In March, 2011, Case New Holland, Inc. (“CNH”) was notified that it (and 44 related companies) was the subject of a nationwide EEOC investigation into age discrimination. The EEOC requested production of the technical details of CNH’s software systems and components of its human resources data systems, including electronic files of employee employment and educational histories, performance, pay, terminations, etc. CNH voluntarily complied, producing reams of electronic data (including email addresses) for over 1300 current and former employees including management employees. Roughly 18 months later, over 1300 CNH employees received an email in their CNH email accounts from the EEOC advising them of an investigation into potential violations of federal age discrimination laws by CNH (even though there were no findings of such a violation), that their rights may have been violated by CNH (even though not a single employee had reported suspected age discrimination), asking them to complete a one-sided and biased questionnaire, and notifying them that federal law prohibited CNH from retaliating against them if they chose to cooperate with the EEOC. CNH knew nothing about, and never consented to, the EEOC’s hijacking and use of CNH’s email server.
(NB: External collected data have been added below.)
Relaxed structures from a DFT study of Ga on Si's site in SiC (F-43m)

They can include metastable forms and reference structures, such as a clean host or a free molecule. Learned potentials proposed many of the starting structures, and made any amorphous part.

A periodic cell (C128GaSi127, charge -1), relaxed in DD-r2SCAN (15.3% exact exchange):
256
Lattice="-8.6887 8.6887 8.6887 8.6887 -8.6887 8.6887 8.6887 8.6887 -8.6887" pbc="T T T"
C 7.602 7.604 -7.601
Si 8.69 6.517 -6.515
Si 6.515 8.689 -6.516
C 7.602 5.431 -5.43
C 7.602 9.774 -5.431
Si 8.686 4.342 -4.343
Si 13.029 4.344 -4.341
Si 6.515 6.519 -4.346
Si 10.859 6.514 -4.341
Si 6.516 10.859 -4.346
C 7.601 3.258 -3.258
C 11.943 3.255 -3.255
C 5.429 5.436 -3.263
C 9.77 5.428 -3.255
C 3.257 7.603 -3.258
C 7.602 7.603 -3.258
C 5.429 9.774 -3.258
C 3.261 11.949 -3.255
Si 4.34 2.175 -2.172
Si 8.684 2.169 -2.167
Si 13.031 2.171 -2.169
Si 6.513 4.349 -2.176
Si 10.857 4.342 -2.169
Si 4.342 6.518 -2.174
Si 8.686 6.515 -2.17
Si 2.175 8.691 -2.167
Si 6.515 8.689 -2.172
Si 4.344 10.862 -2.17
Si 2.173 13.036 -2.169
C 7.601 1.086 -1.084
C 11.946 1.086 -1.085
C 5.428 3.273 -1.101
C 9.772 3.257 -1.084
C 14.118 3.253 -1.08
C 3.254 5.434 -1.088
C 7.601 5.431 -1.085
C 11.943 5.428 -1.082
C 1.085 7.603 -1.085
C 5.429 7.602 -1.085
C 9.768 7.603 -1.081
C 3.262 9.775 -1.08
C 1.087 11.949 -1.082
Si 0.001 0.001 0.001
Si 4.341 0.016 -0.002
Si 13.03 -0.001 0.001
Si 2.17 2.175 -0.003
Si 6.499 2.175 -0.002
Si 10.855 2.169 0.004
Si 15.204 2.17 0.003
Si 4.34 4.345 -0.002
Si 8.684 4.339 0.004
Si 13.031 4.342 0.002
Si 2.169 6.518 -0.001
Si 6.515 6.514 0.001
Si 10.858 6.515 0.002
Si 4.345 8.689 0.003
Si 8.685 8.688 0.003
Si 2.173 10.862 0.002
Si 0 13.035 0.002
C 5.365 1.15 1.022
C 3.258 -1.086 1.087
C 11.945 -1.087 1.086
C 1.085 1.087 1.086
C 9.772 1.086 1.087
C 14.118 1.085 1.088
C -1.087 3.258 1.087
C 3.242 3.273 1.085
C 7.601 3.257 1.087
C 11.946 3.258 1.087
C 1.08 5.436 1.087
C 5.429 5.43 1.086
C 9.773 5.431 1.087
C 3.257 7.602 1.087
C 7.6 7.602 1.088
C 1.085 9.774 1.086
C 5.43 9.775 1.088
C -1.088 11.947 1.086
C 3.257 11.947 1.087
C 1.085 14.119 1.087
Si 4.341 -2.175 2.189
Si 13.03 -2.172 2.172
Si 2.178 0 2.173
Ga 6.515 0 2.173
Si 10.853 0 2.173
Relaxed structures: WTeO6

Biaxial strain was applied to WTeO6 in the (0001) plane. Positive strain is tensile. Indices refer to the conventional cell of the ordered crystal (R-3). The atoms and the rest of the lattice relaxed, so that the only stress is the imposed one.

WTeO6 (R-3), +1% biaxial strain in the (0001) plane, relaxed in PBE (VASP):
{"group": "R-3", "cell": {"a": 5.223, "c": 13.187}, "sites": [["O", "18f", 0.0005, 0.59, 0.7495], ["Te", "3b", 0, 0, 0.5], ["W", "3a", 0, 0, 0]]}

WTeO6 (R-3), +2% biaxial strain in the (0001) plane, relaxed in PBE (VASP):
{"group": "R-3", "cell": {"a": 5.275, "c": 13.129}, "sites": [["O", "18f", 0.0007, 0.5823, 0.7496], ["Te", "3b", 0, 0, 0.5], ["W", "3a", 0, 0, 0]]}

WTeO6 (R-3), +3% biaxial strain in the (0001) plane, relaxed in PBE (VASP):
{"group": "R-3", "cell": {"a": 5.326, "c": 13.073}, "sites": [["O", "18f", 0.0009, 0.4269, 0.7497], ["Te", "3b", 0, 0, 0.5], ["W", "3a", 0, 0, 0]]}

WTeO6 (R-3), +3% biaxial strain in the (0001) plane, other dimensions held, relaxed in PBE (VASP):
{"group": "R-3", "cell": {"a": 5.326, "c": 13.246}, "sites": [["O", "18f", 0.0008, 0.4316, 0.7496], ["Te", "3b", 0, 0, 0.5], ["W", "3a", 0, 0, 0]]}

CNH recently filed suit against the EEOC, alleging that the EEOC’s solicitation of class action plaintiffs through the use of CNH’s email server was unconstitutional and violated the EEOC’s own administrative rules.

Should CNH have declined to voluntarily respond to the EEOC request for information? Probably, but it is far from clear that the result would have been materially different. The EEOC has broad administrative subpoena powers – much broader than would be allowed during a lawsuit - to force employers to produce information. Historically, courts have refused to restrict the scope of an EEOC administrative subpoena.

However, following recent stinging rebukes to the EEOC’s investigatory efforts – including a $4.7 million award against the EEOC in favor of an employer – the courts seem more willing to review the propriety of the EEOC’s use of its subpoena power. The Courts have restricted EEOC subpoenas to the particular facility at issue (as opposed to all facilities nationwide), and have quashed subpoenas in their entirety where the employer can prove that compliance would cause an undue burden in terms of cost and/or disruption of normal business operations.

In light of the EEOC new tactics, employers should consider: 1) challenging an overbroad EEOC subpoena, either through negotiations with the EEOC or administratively, noting, however, that there is a tight 5 day (excluding Saturdays, Sundays or Federal legal holidays) window to lodge a formal challenge; 2) producing electronic data in a format which will preclude it from being used to hijack servers and databases; 3) seeking an agreement or Court prohibiting the EEOC from contacting current or former management employees; 4) working with EEOC to develop an unbiased and non-suggestive questionnaire before it is submitted to employees.